Our chair was missing two brass leg stoppers, so faux versions were made by masking the areas at the base of the legs, spraying the colour onto the chair and then applying gold gilding wax
First prepare the chair. If it has never been painted before or is a very bright colour, use a primer first. Wash the surface of the chair thoroughly, leave to dry and apply the base coat. Allow to dry over night and then apply the top colour. Again leave for twenty four hours and follow the manufacturer’s instructions for a perfect result.
Make a paper template to fit the seat of your chair and use it to cut a piece of foam; the depth of the foam is your choice. Position and pin the template onto a piece of folded fabric with the straight edge facing towards you and 3cm away from the fold; this measurement is half the depth of the foam pad, (which in this case was 6cm in total). Draw a 1.5cm seam allowance onto the fabric around the curve of the template and cut out. Make a strip of fabric the depth of the foam pad plus 3cm, and the measurement of the curved edge of the template plus 3cm. The 3cm added to both these measurements allows for two 1.5cm seam allowances.
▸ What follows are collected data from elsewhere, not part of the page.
Surrogate-model predictions

crystal & space group & case & theory & migration barrier [eV] \\
\hline
TaN & P-6m2 & Ga migration by the vacancy mechanism, WC-type, on N's site, paired with a vacancy of N & ML-predicted r²SCAN & 5.12 \\
wurtzite OZn & - & vacancy-mediated boron diffusion on the zinc sublattice, q=-1 & surrogate r²SCAN & 1.85 \\
diamond-cubic Si & - & vacancy-mediated nickel diffusion on the silicon sublattice, q=0 & ML-estimated HSE & 1.26 \\
Y3Al5O12 & Ia-3d & Cr migration by the interstitial mechanism, garnet, charge 0 & surrogate HSE & 0.63 \\
ZnTe & F-43m & Ge migration by the interstitial mechanism, zinc-blende, charge +1 & ML-predicted HSE & 0.68 \\
zinc-blende SZn & - & vacancy-mediated silicon diffusion on the sulfur sublattice, q=0 & ML-HSE & 2.06 \\
YOF & R-3m & vanadium migration by the interstitial mechanism, rhombohedral, charge +1 & ML-predicted r²SCAN & 1.97 \\
zinc-blende GaP & - & vacancy-mediated barium diffusion on the gallium sublattice, q=-4 & surrogate r²SCAN & 2.43 \\
4H-CSi & - & vacancy-mediated arsenic diffusion on the silicon sublattice, q=0 & estimated HSE & 5.11 \\
bixbyite O₃Sc₂ & - & vacancy-mediated iron diffusion on the scandium sublattice, q=-3 & ML-predicted r²SCAN & 2.26 \\
corundum Al₂O₃ & - & vacancy-mediated arsenic diffusion on the oxygen sublattice, q=+1 & ML-HSE & 2.98 \\
zinc-blende CdTe & - & iodine diffusing interstitially, q=-1 & ML-estimated r²SCAN & 0.83 \\
LaAlO3 & R-3c & Ge migration by the interstitial mechanism, rhombohedral, charge 0 & surrogate r²SCAN & 0.98 \\
ZrO2 & P21/c & N migration by the interstitial mechanism, monoclinic, charge +1 & ML-r²SCAN & 2.32 \\
monoclinic HfO₂ & - & vacancy-mediated tellurium diffusion on the oxygen sublattice, q=+2 & estimated HSE & 2.94 \\
wurtzite GaN & - & vacancy-mediated manganese diffusion on the gallium sublattice, q=+1 & ML-r²SCAN & 2.77 \\
rutile O₂Ti & - & gold diffusing interstitially, q=-1 & ML-HSE & 0.97 \\
C54 Si₂Ti & - & vacancy-mediated lanthanum diffusion on the silicon sublattice & ML-r²SCAN & 2.08 \\
zinc-blende AsGa & - & palladium diffusing interstitially, q=+1 & ML-estimated HSE & 0.27 \\
rock-salt CTa & - & vacancy-mediated germanium diffusion on the tantalum sublattice & ML-r²SCAN & 4.45 \\
tetragonal OSn & - & antimony diffusing interstitially, q=+1 & surrogate r²SCAN & 0.76 \\
bcc Nb & - & nitrogen diffusing interstitially & estimated r²SCAN & 1.27 \\
fcc Au & - & vacancy-mediated hydrogen diffusion on the gold sublattice & surrogate r²SCAN & 0.3 \\
Si3N4 & P63/m & Zr migration by the interstitial mechanism, β-phase, charge +4 & ML-predicted HSE & 0.81 \\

Mark a clip into the seam allowance at the centre of the curved edges and in the middle of the strip on both sides of the long edges. Make 1.5cm cuts into the seam allowances at the point of each corner on the straight edge of the template. Remove the template, open out the fabric and with the right sides of the material facing, pin and stitch the two strip edges to the ends of the centre front section of the larger piece; sewing in between the 1.5cm cuts.
Stitch one of the curved edges to one side of the strip. Make cuts into the seam allowance of the strip, this will enable it to stretch around the curve. Match the centre notches together, pin and sew from the corner points on the front edges and around the curve.
Measure the length of the zip and deduct 2.5cm from the total; halve this calculation. Make a cut mark from the centre notch of both the strip and the curved edge. Match these new notches and pin together the strip and the larger piece. Stitch from the corners of the front sections as far as the notches on both sides; this leaves the opening for the zip.
Sew the concealed zip into the opening using a zipper foot. With the right sides of the fabric strip facing, place the opened zip face down, matching the top of the zip to one end of the side seams and position the teeth to the 1.5cm seam allowance. Pin in place. If you are stitching with a normal zipper foot you will need to uncurl the teeth with your fingertips as you are stitching. It is impossible to stitch to the end of a concealed zip so leave 2.5cm of the zip base un-stitched. Stitch the other side of the zip in place.
Pin the zip around the curved edge of the cover again positioning it onto the 1.5cm seam allowance and pin, ensuring the centre notches are still in line, then stitch in place. Carefully thread the zip pull through to the right side, and turn the cover to the right side and press. Place the foam in place and close the zip.